In some respects, Bastion is about the apocalypse. It's about building anew when the world comes apart. In some ways, it's an anti-war story. It's about fear, and aggression, and the pain of injustice and mutual lack of understanding between people and cultures. Is it a great work of literature? No, but it's got substance to spare. All of these themes and ideas are present in the worldbuilding, and there are more ideas you can grab onto.
But I think the central story of Bastion, the story of the specific characters you control and interact with, isn't about any of that. It's about regret, and about the past. What do you do when something terrible happens? What do you do when your world falls out from under you, and everything changes? Do you try to hold onto what was, try to make things right, even if it's impossible... or do you let go, and try to make the best of what is, even if it means giving up on what could have been?
But that's just one interpretation. I strongly suggest you draw your own conclusions.
Y'know, it's funny. I started this by talking about Braid. And that's a game that's been lauded for how "deep" it is, by critics. And honestly? I've always kind of hated Braid. I found its gameplay tedious and frustrating, and its writing had you stop and read literal books full of overwrought text and metaphor. The critics talked up that writing. Said it was full of substance and meaning. But it always seemed like a load of pretentious guff to me. Maybe I'm not smart enough. Maybe I'm not well read enough. Maybe it's Just Not My Kind of Thing and one of you who has played Braid or will play Braid will tell me I've got it all wrong, and Braid is actually an amazing game. It's sure easy enough to pick up and play, but if there's really some kind of particularly deep meaning to it (other than telling you not to be a creepy possessive weirdo about your girlfriend, which is a noble enough message I suppose), I never got it. Then again, I got bored and gave up halfway through because the puzzles just weren't fun to solve for me.

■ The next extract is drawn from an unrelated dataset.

Na3LiSr2O4 (space group Cm) (-2% biaxial strain in the (100) plane) was studied in TASK, where its theoretical minimum vertical band gap equals 5.393 eV. When AlN (F-43m) is measured, the smallest direct gap is 5.93 eV (film, spectroscopic ellipsometry). Within HSE06, AlN (space group Fm-3m) (-1.6% uniaxial strain along [111]) is found to have a theoretical minimum vertical band gap of 7.352 eV. Within r2SCANh, Rb3VO4 (space group I-42m) (in the K3VO4 lattice) is found to have a theoretical minimum vertical band gap of 5.032 eV. In experiments on MgZn2O3 (alloy, P63mc), the band gap is 3.99 eV (film, optical transmission). Within CAM-B3LYP, MgZn2O3 (space group P3m1) (+4.5% biaxial (0001) strain at constant perpendicular cell length) is found to have a theoretical minimum vertical band gap of 5.814 eV. Within HSE06+D3, AlSCl (space group P3m1) is found to have a theoretical minimum vertical band gap of 5.178 eV. RbKAlF5 (space group Pmmm) (+4.5% shear strain between [010] and [100]) was studied in HSE06, where its theoretical minimum vertical band gap equals 8.505 eV. Nb2MoO8 (space group P1) was studied in MN12-SX, where its theoretical minimum vertical band gap equals 4.092 eV. Mg2ZnO3 (space group I4/mmm) (uniaxially strained by -0.8% along [001]) was studied in TM, where its theoretical minimum vertical band gap equals 3.483 eV. Within r2SCAN-L, SrGeP2 (space group I-42d) is found to have a theoretical minimum vertical band gap of 1.598 eV. B2NP (space group P-4m2) (at 8 GPa) was studied in MS2, where its theoretical minimum vertical band gap equals 0.753 eV. beta-TeO3 (under an applied pressure of 2 GPa) was studied in HSEsol, where its theoretical minimum vertical band gap equals 3.002 eV. Experiment gives TaNO (C2/m) a smallest direct gap of 2.59 eV (powder, optical). TaNO (space group I41md) was studied in HSE06, where its theoretical minimum vertical band gap equals 3.021 eV.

But I loved Bastion from the start. And when I came back to it, I found more to love. More to think about. A narrative with weight about characters I can care about because they're real and human. I have always held that the greatest art isn't impenetrable, or complex, but rather simple, accessible, and engaging, while still having real substance and meaning, and Bastion is better at being that than Braid ever was. Maybe it's not as deep, or whatever. But I got more out of it, personally.
'course, that's just my opinion. I encourage all of you to see for yourselves.
If you're interested in trying the game, Bastion is available on Mac, PC, and Linux through Steam, GOG, and the Humble store, as well as being available on the Xbox 360 (if you can still buy games there), the Xbox One, Playstation 4, PS Vita, Nintendo Switch, and possibly the iPad, although I have no clue if that vesion is still available. As previously mentioned, its soundtrack is available through most streaming services, as well as Bandcamp and other popular music storefronts, and many game stores as well, such as Steam and GOG. In some places, you are given the option to buy the soundtrack and the game together at a discount. I recommend this.